/wiki-vandals

Wikipedia vandalism exploration and detection

Primary LanguageJupyter Notebook

Exploration and detection of anonymous vandalism of Wikipedia

My fifth project at Metis. I started with around 730,000 anonymous edits to English Wikipedia extracted using WMF Quarry (query here), and pulled in data from the ORES API, the Wikipedia API, and the MaxMind GeoLite2 IP geocoding database.

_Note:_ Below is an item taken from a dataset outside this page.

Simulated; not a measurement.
{"formula": "TbZn", "space_group": "Pm-3m", "property": "surface energy and work function", "of": {"face": "(1 1 1)", "terminations": ["Tb, with Zn at 1.03 Å beneath it as cut", "Zn, with Tb at 1.03 Å beneath it as cut"]}, "method": {"name": "r²SCAN on a slab", "program": "our DFT code", "known_error": "In our r²SCAN tests on four faces of Fe and Ni, work functions were 0.25 to 1.0 eV too low, and Fe's mean surface energy matched measurement; other magnets' are untested."}, "notes": ["The slab was started in the crystal's magnetic order, and no other was tried at the face.", "The surface stress is rough: in our test on one face of a metal, it went from 0.8 to 1.9 N/m with the mesh and the thickness.", "The cut breaks 27.3 Tb–Zn (3.08 Å) and 13.7 Tb–Tb (3.56 Å) bonds per nm², for the two new faces together.", "The slab's two sides differ, so its energy and stress are their means, and any pair of numbers is in the order of the terminations.", "The slab is bare and stoichiometric. A learned potential (PET-OMat) chose its cut and starting positions, from which r²SCAN relaxed it, with its middle held. A reconstruction may have been missed, and no other thickness was tried.", "The remaining notes are on the crystal's structure and ground state.", "Tb is calculated as trivalent, with its 4f electrons held in the core, so their moment and levels are left out. Its PAW file is pslibrary's, regenerated with an added f projector that was set by agreement with VASP."], "caution": "The crystal's structure or ground state is in some doubt; see the notes after the results.", "structure": {"cell": {"a": 3.561}, "sites": [["Tb", "1a", 0, 0, 0], ["Zn", "1b", 0.5, 0.5, 0.5]], "relaxed_in": "r²SCAN", "starting_structure": "a measured one from the Crystallography Open Database", "slab": {"atoms": 14, "thickness_A": 14.4, "surface_cell": {"a": 5.04, "b": 5.04, "gamma": 60.0}}}, "values": {"mean_surface_energy_J_per_m2": 1.28, "work_function_eV": [2.54, 3.71], "mean_tensile_surface_stress_averaged_over_directions_N_per_m": 0.9, "outer_atoms_move_out_from_slab_middle_A": [{"Tb": -0.11}, {"Zn": -0.36}]}, "ground_state": {"method": "r²SCAN", "program": "our DFT code", "energy_above_hull_meV_per_atom": 0, "magnetic_order_without_4f_moments": "ferromagnetic", "kind_of_order_is_decided_in_this_method": false}, "notes_on_the_results": {"notes": ["Another cut of this face gives 1.25 J/m².", "The remaining notes are on the crystal's structure and ground state.", "The magnetic order is undecided, since the lowest states are too close to rank with confidence. DFT often gives a metal weak moments, outside its 4f shells, that the real one lacks, so this one's may not be real. In the real crystal, ordered 4f spins can induce such weak moments, and set their order."]}, "run_times": {"this_property": ["The learned potential PET-OMat, first guess at the structure, which DFT may not use (2 atoms): 7 s on 4 vCPUs (Intel Xeon).", "The learned potential PET-OMat, screening and relaxations of candidate slabs, 3 runs (at most 96 atoms): from 37 s (7 faces) to 41 s (1 face) on 16 vCPUs (AMD EPYC), summing to 1.9 min.", "Our DFT code, r²SCAN relaxation in a fixed cell, 5 runs (spin-polarised, cell with vacuum): from 24 s (8 atoms, 121 k-points, 3 steps) to 5.6 min (28 atoms, 40 k-points, 6 steps) on 16 vCPUs (AMD EPYC), summing to 12 min.", "Our DFT code, r²SCAN single point, 3 runs (spin-polarised, cell with vacuum): from 66 s (14 atoms, 121 k-points) to 3.8 min (28 atoms, 77 k-points) on 16 vCPUs (AMD EPYC), summing to 6.2 min.", "Our DFT code, r²SCAN single point, 9 runs (spin-polarised): from 30 s (2 atoms, 4,864 k-points) to 4.8 min (4 atoms, 2,464 k-points) on 4 vCPUs (AMD EPYC), summing to 18 min.", "Together these used 6.7 vCPU-hours.", "These runs were for 4 cuts of its faces together."]}}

I also added similar metadata to a 2015 list of human-labeled revisions used to train the ORES damage-probability model.

I built my own version of a vandalism-probability scoring model, trained and validated on the 2019 machine-labeled data, and tested on the 2015 human-labeled data.

I also created a web app for exploring the May 2019 anonymous edits I collected.

A brief guide to the files in this directory:

  • get_damage_probs is a script for gathering ORES damage probabilities in 50-revision batches, which are needed for the SQL data preparation.
  • p5utils.py includes several utility functions used in the data preparation and modeling notebooks, including the ‘bad words’ regex lists partially swiped from revscoring.
  • sql_data_prep_and_EDA.ipynb prepares the data downloaded from the WMF Quarry SQL server for use in the web app and model building.
  • labeled_data_prep_and_EDA.ipynb does the same thing for the 20k human-labeled revision set.
  • webapp_data_prep.ipynb creates the dataframe pickles used in the web app.
  • vandal-app is the bare bones of the app itself: just the app.py, the small api.py, and the index.html template.
  • vandal_model.ipynb includes model building and visualization.